Task to carry out:
Use the passage on the Sharon trustee appointment to answer these questions.
(a) Who was hired as chief operating officer in October?
(b) Which rules did the bankruptcy court cite?
(c) On what date did the district court issue its brief decision?

Exercise passage:
Regarding the motion to approve the stipulation and order and vacate the trustee appointment, the court noted that at the hearing the parties argued that Sharon had been managed independently since November by Walter Sieckman, hired as chief operating officer in October. They pressed for urgent action by the bankruptcy court because the relining would stop if payment of the $2 million were not made on time. The court found this to be another manifestation of mismanagement that supported, rather than challenged, its appointment of a trustee. The bankruptcy court, citing Bankruptcy Rules 9023-24, 11 concluded that none of the facts presented by the parties antedated the January 11 order and therefore did not manifest substantial cause to upset that order. It also noted that a reversal at this point would further shake public confidence in Sharon’s reorganization.

The district court affirmed the bankruptcy court’s decision to appoint a trustee in a brief decision dated September 15, 1988. Apparently applying a clearly erroneous standard to the bankruptcy court’s decision, the district court concluded that the evidence before the court pointing to pre- and postpetition mismanagement was clear and convincing. As to the stipulation, it upheld the ruling that no stipulation existed on January 11, 1988. It agreed that approval of the stipulation in the instant case would have resulted in more harm than good. Thus, the bankruptcy judge had not abused his discretion in refusing to vacate the order appointing the trustee. See generally App. 2129-30. This appeal followed.

Data records:
Computed values

a-Al2O3 with a surface OH coverage of 7.2 per nm², reaction MoOF4 → MoOF3* + F* at a full inhibitor layer of bis(dimethylamino)dimethylsilane (bound by SiMe2(NMe2)2 + H* → SiC4H12N* + C2H7N; 1.8 per nm²), 1.11 nm² cell by HSE06-D3(BJ)//r2SCAN+rVV10 (remark: not checked against measurements; one patch of a glass that a learned potential made; the slab has a lower form; the top may be a constrained point on the way into the layer) => transition-state energy referenced to the reactants at infinite separation -0.33 eV, inhibitor-induced shift in transition-state energy (inhibited minus uninhibited surface, each at its best site) 0.29 eV
bare (110) face of tungsten, reaction Ru(EtCp)2 → C14H17Ru* + H* (by C-H scission; Ru(EtCp)2 = bis(ethylcyclopentadienyl)ruthenium) at a full inhibitor layer of aniline (bound by aniline → C6H6N* + ½ H2; 2.0 per nm²), 1.48 nm² cell by optB88-vdW//r2SCAN+rVV10 (remark: not checked against measurements) => transition-state energy referenced to the reactants at infinite separation -0.38 eV, activation energy from the adsorbed state 0.83 eV, inhibitor-induced shift in transition-state energy (inhibited minus uninhibited surface, each at its best site) 2.74 eV, reaction energy with the products still adsorbed, referenced to the separated reactants -1.29 eV
glassy SiO2, reaction Si-O + H2O → Si-OH + H-O of one molecule with one Si-O bond, at one 1.61 Å bond picked for a low transition state, with the attacked Si bonded to 4 O, and the leaving O to 2 Si at an angle of 132° to the bond by rev-vdW-DF2 on r2SCAN+rVV10 geometries (remark: barely checked against measurements; a learned potential made the glass; probably about 0.2 eV too low, to judge by coupled cluster on molecules; a higher saddle may lie on the way) => E(TS) − E(free molecule) − E(empty glass) 0.39 eV, transition-state energy above the molecule's lowest state beside the bond 0.72 eV
hydrogenated amorphous silicon carbide (a-SiC:H, 42 at.% H, Si40C44H60 cell), reaction Si-C + H2 → Si-H + H-C of one molecule with one Si-C bond, at one 1.89 Å bond picked as typical, with the attacked Si bonded to 4 C, and the leaving C to 2 H and 2 Si at angles of 105°, 107° and 115° to the bond by rev-vdW-DF2 on r2SCAN+rVV10 geometries (remark: barely checked against measurements; the glass is a bond-switching model; probably about 0.2 eV too low, to judge by coupled cluster on molecules; the highest of 2 saddles) => E(TS) − E(free molecule) − E(empty glass) 2.83 eV, transition-state energy above the molecule's lowest state beside the bond 2.86 eV
a-HfO2 with a surface OH coverage of 6.7 per nm², reaction O-H* + MoCl5 → O-MoCl4* + HCl at a full inhibitor layer of ethanol (bound by EtOH + OH* → C2H5O* + H2O; 5.9 per nm²), less one molecule per cell,, 1.19 nm² cell by rev-vdW-DF2//r2SCAN+rVV10 (remark: not checked against measurements; from a constrained structure, not a true saddle; one patch of a glass that a learned potential made) => transition-state energy referenced to the reactants at infinite separation -0.12 eV, inhibitor-induced shift in transition-state energy (inhibited minus uninhibited surface, each at its best site) 1.52 eV
bare (0001) face of cobalt, reaction MoCp2H2 → C10H11Mo* + H* (by C-H scission; MoCp2H2 = bis(cyclopentadienyl)dihydridomolybdenum), 0.84 nm² cell by optB88-vdW//r2SCAN+rVV10 (remark: r2SCAN+rVV10 missed its lab check on barriers; a higher saddle may lie on the way) => transition-state energy referenced to the reactants at infinite separation -1.47 eV
bare TiSi2(001) in the C54 phase, reaction Ru(EtCp)(NC4H4) → Ru(EtCp)* + NC4H4* (Ru(EtCp)(NC4H4) = (ethylcyclopentadienyl)(pyrrolyl)ruthenium), 1.57 nm² cell by optB88-vdW//r2SCAN+rVV10 (remark: r2SCAN+rVV10 missed its lab check on barriers; a higher saddle may lie on the way; the slab has a lower form) => transition-state energy referenced to the reactants at infinite separation -3.85 eV
bare (110) face of molybdenum, reaction Ru(tmm)(CO)3 → Ru(tmm)(CO)2* + CO* (Ru(tmm)(CO)3 = tricarbonyl(trimethylenemethane)ruthenium) at a full inhibitor layer of aniline (bound by aniline → C6H6N* + ½ H2; 2.6 per nm²), less one molecule per cell,, 1.54 nm² cell by rev-vdW-DF2//r2SCAN+rVV10 (remark: not checked against measurements; from a constrained structure, not a true saddle) => transition-state energy referenced to the reactants at infinite separation -3.22 eV, activation energy from the adsorbed state 1.53 eV, inhibitor-induced shift in transition-state energy (inhibited minus uninhibited surface, each at its best site) 1.53 eV
amorphous Si3N4 with surface densities of 4.3 NH2 and 4.3 NH per nm², reaction N-H* + HfCp2Cl2 → N-Hf(C5H5)2Cl* + HCl (HfCp2Cl2 = dichlorobis(cyclopentadienyl)hafnium), 1.16 nm² cell by ωB97M-V//r2SCAN+rVV10 (remark: r2SCAN+rVV10 missed its lab check on barriers; its edge-sharing tetrahedra may be unusually reactive; one patch of a glass that a learned potential made; the slab has a lower form) => transition-state energy referenced to the reactants at infinite separation -0.04 eV
amorphous SiOCN with 11% H (modelled as Si40O40N18C10H14), reaction Si-C + H2O → Si-OH + H-C of one molecule with one Si-C bond, at one 1.98 Å bond picked for a low transition state and for a low product, with the attacked Si bonded to 2 O, 1 N and 1 C, and the leaving C to 2 H and 2 Si at angles of 97°, 109° and 140° to the bond by rev-vdW-DF2 on r2SCAN+rVV10 geometries (remark: barely checked against measurements; the glass is a bond-switching model; probably about 0.2 eV too low, to judge by coupled cluster on molecules) => E(TS) − E(free molecule) − E(empty glass) 0.70 eV, transition-state energy above the molecule's lowest state beside the bond 1.28 eV
a-TiO2 with a surface OH coverage of 4.1 per nm², reaction O-[C5H13O2Si]* + Hf(NMe2)4 → O-Hf(NMe2)3* + [C5H13O2Si]NMe2 (Hf(NMe2)4 = tetrakis(dimethylamido)hafnium) at a full inhibitor layer of trimethoxy(propyl)silane (bound by Si(nPr)(OMe)3 + H* → SiC5H13O2* + CH4O; 2.0 per nm²), 1.46 nm² cell by r2SCAN+rVV10 (remark: not checked against measurements; from a constrained structure, not a true saddle; one patch of a glass that a learned potential made) => transition-state energy referenced to the reactants at infinite separation -0.07 eV, activation energy from the adsorbed state 0.82 eV
hydrogenated a-SiCN containing 39 atom % H (Si36N22C28H54 supercell), reaction Si-H + H2O → Si-OH + H2 of one molecule with one Si-H bond, at one 1.5 Å bond picked for a low transition state, with the attacked Si bonded to 1 H, 1 N and 2 C, and the leaving H to 1 Si by r2SCAN on r2SCAN+rVV10 geometries (remark: barely checked against measurements; the glass is a bond-switching model; probably about 0.2 eV too low, to judge by coupled cluster on molecules) => E(TS) − E(free molecule) − E(empty glass) 1.38 eV, transition-state energy above the molecule's lowest state beside the bond 1.70 eV
bare (0001) face of ruthenium, reaction Ru(dmbd)(CO)3 → Ru(dmbd)(CO)2* + CO* (Ru(dmbd)(CO)3 = tricarbonyl(2,3-dimethylbutadiene)ruthenium) at a full inhibitor layer of trimethoxy(propyl)silane (bound by Si(nPr)(OMe)3 → SiC6H15O3* + ½ H2; 1.9 per nm²), less one molecule per cell,, 1.57 nm² cell by r2SCAN+rVV10 (remark: not checked against measurements; from a constrained structure, not a true saddle) => transition-state energy referenced to the reactants at infinite separation -3.85 eV
hydrogenated amorphous silicon nitride (SiN:H) with 20% H (modelled as Si44N62H26), reaction Si-H + CH3OH → Si-OCH3 + H2 of one molecule with one Si-H bond, at one 1.47 Å bond picked as typical, with the attacked Si bonded to H at 1.47, N at 1.69, N at 1.70 and N at 1.71 Å, and the leaving H to 1 Si by r2SCAN+rVV10 (remark: barely checked against measurements; the glass is a bond-switching model; probably about 0.2 eV too low, to judge by coupled cluster on molecules) => E(TS) − E(free molecule) − E(empty glass) 1.78 eV, transition-state energy above the molecule's lowest state beside the bond 2.71 eV
a-SiBCN containing 8 at.% H (Si28B24N54C8H10 cell), reaction B-N + NH3 → B-NH2 + H-N of one molecule with one B-N bond, at one 1.45 Å bond picked as typical, with the attacked B bonded to 2 N and 1 C, and the leaving N to 1 B and 2 Si at angles of 104° and 116° to the bond by PBE0-D3(BJ) on r2SCAN+rVV10 geometries (remark: barely checked against measurements; the glass is a bond-switching model; this glass's gap and easiest reactions may be those of defects; probably about 0.2 eV too low, to judge by coupled cluster on molecules; the attacked bond doesn't fully break) => E(TS) − E(free molecule) − E(empty glass) 2.17 eV
amorphous Si2N2O, reaction Si-O + HBr → Si-Br + H-O of one molecule with one Si-O bond, lowest found in a search over such bonds by rev-vdW-DF2 on r2SCAN+rVV10 geometries (remark: barely checked against measurements; a learned potential made the glass; probably about 0.2 eV too low, to judge by coupled cluster on molecules; the attacked bond doesn't fully break) => E(TS) − E(free molecule) − E(empty glass) 0.56 eV
Si0.5Ge0.5(100)-(2×1), with one Cl on each dimer atom, reaction Ge2H6 → GeH2(GeH3)* + H*, 1.22 nm² cell by optB88-vdW//r2SCAN+rVV10 (remark: r2SCAN+rVV10 missed its lab check on barriers; one random arrangement of the alloy) => transition-state energy referenced to the reactants at infinite separation 1.18 eV
porous low-k organosilicate glass (SiCOH) with two methyl groups per three Si atoms (simulated as Si27C18O45H54), reaction Si-O + H2 → Si-H + H-O of one molecule with one Si-O bond, at one 1.62 Å bond picked as typical, with the attacked Si bonded to 3 O and 1 C, and the leaving O to 2 Si at an angle of 139° to the bond by PBE0-D3(BJ) on r2SCAN+rVV10 geometries (remark: barely checked against measurements; the glass is a bond-switching model; probably about 0.2 eV too low, to judge by coupled cluster on molecules) => E(TS) − E(free molecule) − E(empty glass) 2.71 eV, transition-state energy above the molecule's lowest state beside the bond 2.82 eV
hydroxylated monoclinic ZrO2(-111) facet bearing 4.5 bridging OH groups per square nanometer, reaction O-[C3H9Si]* + MoO2Cl2 → O-MoO2Cl* + [C3H9Si]Cl at a full inhibitor layer of (dimethylamino)trimethylsilane (bound by SiMe3(NMe2) + H* → SiC3H9* + C2H7N; 3.0 per nm²), less one molecule per cell,, 1.33 nm² cell by HSE06-D3(BJ)//r2SCAN+rVV10 (remark: not checked against measurements) => transition-state energy referenced to the reactants at infinite separation -0.64 eV, activation energy from the adsorbed state 1.62 eV, reaction energy with the products still adsorbed, referenced to the separated reactants -2.20 eV, energy of the separated products relative to the separated reactants -1.13 eV
amorphous MoO3 surface bearing 4.1 OH groups per square nanometer, a model of the native oxide on Mo metal, reaction O-H* + Ru(tmm)(CO)3 → O-Ru(CO)3(tmm·H)* (Ru(tmm)(CO)3 = tricarbonyl(trimethylenemethane)ruthenium) at a full inhibitor layer of 3-hexyne (bound by hexyne + H* → C6H11*; 2.7 per nm²), less one molecule per cell,, 1.46 nm² cell by rev-vdW-DF2//r2SCAN+rVV10 (remark: not checked against measurements; a surface atom is drawn up, over an unknown barrier; an unconfirmed saddle; one patch of a glass that a learned potential made) => transition-state energy referenced to the reactants at infinite separation 0.95 eV, activation energy from the adsorbed state 1.66 eV, inhibitor-induced shift in transition-state energy (inhibited minus uninhibited surface, each at its best site) 0.77 eV
glassy Ta2O5, reaction Ta-O + H2O → Ta-OH + H-O of one molecule with one Ta-O bond, at one 2.07 Å bond picked as typical, with the attacked Ta bonded to 6 O, and the leaving O to 3 Ta at angles of 106° and 106° to the bond by PBE0-D3(BJ) on r2SCAN+rVV10 geometries (remark: barely checked against measurements; a learned potential made the glass; other bonds change too; probably about 0.2 eV too low, to judge by coupled cluster on molecules; the search is unsure in glasses with a metal; the attacked bond doesn't fully break) => E(TS) − E(free molecule) − E(empty glass) 1.18 eV, transition-state energy above the molecule's lowest state beside the bond 0.94 eV
clean TiN(100) surface, reaction Ru(chd)(CO)3 → Ru(chd)(CO)2* + CO* (Ru(chd)(CO)3 = tricarbonyl(1,3-cyclohexadiene)ruthenium) at a full inhibitor layer of acetic acid (bound by AcOH → C2H3O2* + ½ H2; 5.6 per nm²), less one molecule per cell,, 1.78 nm² cell by rev-vdW-DF2//r2SCAN+rVV10 (remark: not checked against measurements; from a constrained structure, not a true saddle) => transition-state energy referenced to the reactants at infinite separation 0.53 eV, activation energy from the adsorbed state 1.55 eV, inhibitor-induced shift in transition-state energy (inhibited minus uninhibited surface, each at its best site) 1.00 eV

Output below:
(a) Walter Sieckman
(b) Bankruptcy Rules 9023-24
(c) September 15, 1988